:: ACTIVITY ::
From the entries that follow, copy exactly the lines beginning at the line holding "12.1 Å³ per atom" and continuing through the line holding "orthorhombic ruthenium diboride, -, spin-orbit: if".

[Stored items]

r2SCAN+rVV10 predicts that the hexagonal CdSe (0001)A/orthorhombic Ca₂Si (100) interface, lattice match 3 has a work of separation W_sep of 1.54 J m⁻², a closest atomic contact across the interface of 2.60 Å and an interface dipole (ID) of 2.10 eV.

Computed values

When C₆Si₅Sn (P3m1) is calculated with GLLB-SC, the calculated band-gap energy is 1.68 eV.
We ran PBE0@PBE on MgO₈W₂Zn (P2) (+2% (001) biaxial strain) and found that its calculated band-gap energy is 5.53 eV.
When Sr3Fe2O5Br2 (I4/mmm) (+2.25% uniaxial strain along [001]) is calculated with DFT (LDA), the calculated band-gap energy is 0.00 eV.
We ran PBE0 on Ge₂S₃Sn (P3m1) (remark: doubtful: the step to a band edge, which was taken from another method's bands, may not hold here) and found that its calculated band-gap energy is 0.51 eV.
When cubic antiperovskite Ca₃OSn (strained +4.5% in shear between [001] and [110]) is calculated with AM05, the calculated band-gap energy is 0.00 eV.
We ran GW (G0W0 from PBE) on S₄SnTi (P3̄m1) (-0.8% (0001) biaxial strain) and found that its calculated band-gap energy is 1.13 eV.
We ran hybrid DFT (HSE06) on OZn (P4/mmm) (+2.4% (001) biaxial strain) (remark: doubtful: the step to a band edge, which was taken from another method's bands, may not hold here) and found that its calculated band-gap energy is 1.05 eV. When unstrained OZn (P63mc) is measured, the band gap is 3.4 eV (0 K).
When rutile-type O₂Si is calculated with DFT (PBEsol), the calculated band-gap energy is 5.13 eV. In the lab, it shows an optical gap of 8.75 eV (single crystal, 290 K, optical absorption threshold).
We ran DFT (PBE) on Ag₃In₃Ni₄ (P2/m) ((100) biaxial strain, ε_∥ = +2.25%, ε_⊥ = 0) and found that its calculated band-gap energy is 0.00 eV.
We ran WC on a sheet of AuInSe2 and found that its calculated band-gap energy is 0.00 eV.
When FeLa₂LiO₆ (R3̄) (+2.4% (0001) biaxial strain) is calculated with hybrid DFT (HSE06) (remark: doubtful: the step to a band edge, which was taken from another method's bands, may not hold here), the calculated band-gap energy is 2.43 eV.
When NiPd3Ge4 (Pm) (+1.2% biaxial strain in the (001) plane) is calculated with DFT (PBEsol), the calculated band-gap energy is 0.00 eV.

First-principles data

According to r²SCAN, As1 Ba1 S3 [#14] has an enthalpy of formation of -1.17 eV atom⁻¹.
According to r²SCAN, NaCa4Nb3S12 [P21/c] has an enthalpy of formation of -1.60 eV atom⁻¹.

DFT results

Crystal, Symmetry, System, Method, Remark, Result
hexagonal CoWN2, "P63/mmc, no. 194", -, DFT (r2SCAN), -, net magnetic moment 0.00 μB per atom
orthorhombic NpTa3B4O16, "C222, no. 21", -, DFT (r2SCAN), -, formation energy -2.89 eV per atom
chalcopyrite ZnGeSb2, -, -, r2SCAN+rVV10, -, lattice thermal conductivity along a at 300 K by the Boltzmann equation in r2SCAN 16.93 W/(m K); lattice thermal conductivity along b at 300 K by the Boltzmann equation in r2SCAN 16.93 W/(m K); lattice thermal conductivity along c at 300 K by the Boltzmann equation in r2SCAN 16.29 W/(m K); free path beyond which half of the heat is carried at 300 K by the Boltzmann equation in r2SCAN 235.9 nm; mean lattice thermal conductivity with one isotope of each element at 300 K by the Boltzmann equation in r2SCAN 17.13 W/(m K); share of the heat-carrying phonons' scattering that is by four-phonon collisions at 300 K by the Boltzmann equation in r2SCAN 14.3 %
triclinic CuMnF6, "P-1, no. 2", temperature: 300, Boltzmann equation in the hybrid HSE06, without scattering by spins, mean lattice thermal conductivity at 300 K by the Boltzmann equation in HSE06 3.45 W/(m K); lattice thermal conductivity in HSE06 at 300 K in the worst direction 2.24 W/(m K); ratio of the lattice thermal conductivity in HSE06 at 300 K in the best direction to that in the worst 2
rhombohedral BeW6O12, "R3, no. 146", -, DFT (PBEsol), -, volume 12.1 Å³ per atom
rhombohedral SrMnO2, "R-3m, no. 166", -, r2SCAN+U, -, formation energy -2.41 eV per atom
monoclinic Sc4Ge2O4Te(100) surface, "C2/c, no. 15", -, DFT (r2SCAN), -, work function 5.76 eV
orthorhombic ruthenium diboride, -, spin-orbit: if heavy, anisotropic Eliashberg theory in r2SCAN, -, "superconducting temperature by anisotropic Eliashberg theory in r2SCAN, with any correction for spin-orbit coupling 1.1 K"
--
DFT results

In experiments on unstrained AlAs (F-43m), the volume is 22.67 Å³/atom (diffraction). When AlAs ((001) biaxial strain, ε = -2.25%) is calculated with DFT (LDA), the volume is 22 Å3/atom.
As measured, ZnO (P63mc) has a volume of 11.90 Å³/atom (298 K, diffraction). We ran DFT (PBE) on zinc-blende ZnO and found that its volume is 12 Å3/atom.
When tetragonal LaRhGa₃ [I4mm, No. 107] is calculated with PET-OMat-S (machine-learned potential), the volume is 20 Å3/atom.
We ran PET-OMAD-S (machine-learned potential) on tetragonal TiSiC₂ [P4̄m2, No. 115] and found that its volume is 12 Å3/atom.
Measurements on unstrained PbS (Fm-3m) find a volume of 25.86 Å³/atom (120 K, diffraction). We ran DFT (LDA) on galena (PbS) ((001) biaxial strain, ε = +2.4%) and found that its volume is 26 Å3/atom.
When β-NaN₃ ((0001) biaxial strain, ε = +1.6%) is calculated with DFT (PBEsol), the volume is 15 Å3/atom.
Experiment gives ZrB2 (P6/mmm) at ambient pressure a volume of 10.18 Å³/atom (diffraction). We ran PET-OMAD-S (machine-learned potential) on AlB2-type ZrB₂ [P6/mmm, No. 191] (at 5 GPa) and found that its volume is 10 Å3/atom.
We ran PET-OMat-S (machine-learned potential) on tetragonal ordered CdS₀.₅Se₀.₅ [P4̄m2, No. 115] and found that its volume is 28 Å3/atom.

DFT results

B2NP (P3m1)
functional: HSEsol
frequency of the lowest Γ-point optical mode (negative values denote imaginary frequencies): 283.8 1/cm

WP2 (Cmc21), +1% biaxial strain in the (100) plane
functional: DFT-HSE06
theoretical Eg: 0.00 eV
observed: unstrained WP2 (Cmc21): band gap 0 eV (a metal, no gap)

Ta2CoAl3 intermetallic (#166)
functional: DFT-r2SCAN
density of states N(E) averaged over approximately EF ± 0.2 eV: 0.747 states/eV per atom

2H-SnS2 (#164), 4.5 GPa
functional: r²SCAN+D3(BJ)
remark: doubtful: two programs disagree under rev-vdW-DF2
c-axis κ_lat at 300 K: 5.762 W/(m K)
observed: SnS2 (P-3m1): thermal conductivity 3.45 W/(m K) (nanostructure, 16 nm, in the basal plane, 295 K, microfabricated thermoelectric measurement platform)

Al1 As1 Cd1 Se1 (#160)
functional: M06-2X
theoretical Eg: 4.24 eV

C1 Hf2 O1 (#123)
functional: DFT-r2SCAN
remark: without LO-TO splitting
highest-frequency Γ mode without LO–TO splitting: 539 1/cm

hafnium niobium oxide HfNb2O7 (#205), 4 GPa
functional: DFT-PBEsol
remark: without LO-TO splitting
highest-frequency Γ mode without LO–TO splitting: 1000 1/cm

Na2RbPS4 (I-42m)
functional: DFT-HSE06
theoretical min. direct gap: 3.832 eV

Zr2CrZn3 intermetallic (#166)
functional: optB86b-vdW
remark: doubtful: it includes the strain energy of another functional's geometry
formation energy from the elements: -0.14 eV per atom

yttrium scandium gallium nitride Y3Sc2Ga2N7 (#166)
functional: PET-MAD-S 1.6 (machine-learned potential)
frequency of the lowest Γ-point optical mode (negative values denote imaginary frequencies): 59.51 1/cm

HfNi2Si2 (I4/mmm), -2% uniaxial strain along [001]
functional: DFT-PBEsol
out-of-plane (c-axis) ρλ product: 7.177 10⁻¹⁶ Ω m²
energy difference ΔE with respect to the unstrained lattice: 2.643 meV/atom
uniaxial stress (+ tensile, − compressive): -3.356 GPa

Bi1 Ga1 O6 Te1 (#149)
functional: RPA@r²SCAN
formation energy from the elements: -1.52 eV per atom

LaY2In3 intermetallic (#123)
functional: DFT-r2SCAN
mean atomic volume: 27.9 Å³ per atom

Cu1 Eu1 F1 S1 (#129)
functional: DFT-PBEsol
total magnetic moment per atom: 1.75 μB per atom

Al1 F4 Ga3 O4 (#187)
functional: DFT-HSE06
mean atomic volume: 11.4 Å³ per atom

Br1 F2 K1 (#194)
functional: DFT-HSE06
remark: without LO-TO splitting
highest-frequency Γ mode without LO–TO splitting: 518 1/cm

:: ANSWER SPACE ::
rhombohedral BeW6O12, "R3, no. 146", -, DFT (PBEsol), -, volume 12.1 Å³ per atom
rhombohedral SrMnO2, "R-3m, no. 166", -, r2SCAN+U, -, formation energy -2.41 eV per atom
monoclinic Sc4Ge2O4Te(100) surface, "C2/c, no. 15", -, DFT (r2SCAN), -, work function 5.76 eV
orthorhombic ruthenium diboride, -, spin-orbit: if heavy, anisotropic Eliashberg theory in r2SCAN, -, "superconducting temperature by anisotropic Eliashberg theory in r2SCAN, with any correction for spin-orbit coupling 1.1 K"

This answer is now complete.